The United Nations body feeds 13 million people a month in Yemen, where the economy has been wrecked by seven years of war. The country of some 30 million people imports most of its food.
"We are now being driven to scale back that support for 5 million of those people to less than 50% of the daily requirement, and for the other 8 million to around 25% of the daily requirement," WFP said in a Twitter post on Sunday.
"Resilience and livelihood activities, and school feeding and nutrition programs, will cease for 4 million people, leaving assistance available for only 1.8 million people."
The WFP had since January reduced rations for 8 million people and warned in May that it could soon have to make further cuts after raising only a quarter of the $2 billion it needs for Yemen this year from international donors.

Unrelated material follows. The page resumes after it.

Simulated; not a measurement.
{"formula": "CaP2", "space_group": "P2_1/c", "property": "effective masses", "method": {"name": "r²SCAN without spin–orbit coupling or phonons, as the bare bands' conductivity masses, averaged over each edge's carriers at 300 K", "program": "The DFT code and BoltzTraP2 26.3.1", "known_error": "In our tests against HSE06 with spin–orbit coupling, r²SCAN's mean masses were 8% off for the electrons of 12 semiconductors and 13% off for the holes of nine, which were mostly too light."}, "notes": ["A carrier's mass is the harmonic mean over directions.", "The distance to the next band is the least at one k-point, among the states within 0.1 eV of the edge.", "Coordinates of k are in the reciprocal axes of the conventional cell."], "caution": "The crystal's structure or ground state is in some doubt; see the notes after the results.", "structure": {"cell": {"a": 5.895, "b": 11.537, "c": 7.35, "beta": 127.43}, "sites": [["Ca", "2a", 0, 0, 0], ["Ca", "4e", 0.3135, 0.1687, 0.6988], ["P", "4e", 0.1413, 0.6832, 0.3182], ["P", "4e", 0.2575, 0.6336, 0.9072], ["P", "4e", 0.4306, 0.5973, 0.2666]], "relaxed_in": "r²SCAN", "starting_structure": "a guess, made by putting other elements into another crystal's structure, and relaxing or resizing it with learned potentials"}, "values": {"electron_mass_mₑ": 0.8, "electron_masses_by_direction_mₑ": {"at 10° from c": 0.52, "at 10° from the normal to the bc plane": 1.0, "along b": 1.1}, "electron_density_of_states_mass_mₑ": 1.5, "effective_density_of_conduction_states_at_300_K_per_cm3": 4.6e+19, "conduction_bottom_at": "Γ", "distance_to_the_next_conduction_band_eV": 0.0, "hole_mass_mₑ": 0.74, "hole_masses_by_direction_mₑ": {"normal to the ab plane": 0.42, "along b": 0.8, "along a": 2.6}, "hole_density_of_states_mass_mₑ": 0.96, "effective_density_of_valence_states_at_300_K_per_cm3": 2.3e+19, "valence_top_at": "zone-boundary point k = (0.5, 0, 0)", "distance_to_the_next_valence_band_eV": 0.22}, "ground_state": {"method": "r²SCAN", "program": "dft", "energy_above_hull_meV_per_atom": 45, "magnetic_order": "none"}, "notes_on_the_results": {"notes": ["The remaining notes are on the crystal's structure and ground state.", "Learned potentials relaxed some other structures of this formula and put them higher, and DFT didn't calculate them, so one may still be lower.", "At its size, the gap in r²SCAN is typically 20 to 40% too narrow, by our tests, and can be under half the real one."]}, "run_times": {"this_property": ["r²SCAN single point with band energies, 6 runs (18 atoms, 24 k-points): from 11 s (bands at 52 k-points) to 26 s (bands at 320 k-points) on 16 vCPUs (AMD EPYC), summing to 2.1 min.", "BoltzTraP2, band interpolation and Boltzmann transport (18 atoms, 6 bands, 822 irreducible k-points): 27 s on 4 vCPUs (Intel Xeon).", "Together these used 35 vCPU-minutes."]}}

The number of people living in near-famine conditions in the Arabian Peninsula country is expected to rise to seven million in the second half of 2022 from around five million.
Disruption to global wheat supplies due to the Ukraine war and a wheat export ban by India risk deepening Yemen's hunger crisis and pushing up food price inflation, which had already doubled in just two years in some parts of the country.
The planning minister in the Saudi-backed government warned on Friday that Yemen's wheat stockpile could be depleted by mid-July and urged European Union states to help secure new markets to replace Ukrainian and Russian wheat.
Yemen is facing a foreign reserves shortage and a serious devaluation of the currency in some regions.
Local traders are also struggling to import flour, rice, sugar and petroleum products due to high prices, the vice-chairman of the Federation of Yemen Chamber of Commerce and Industry, Abu Baker Baobaid, told Reuters.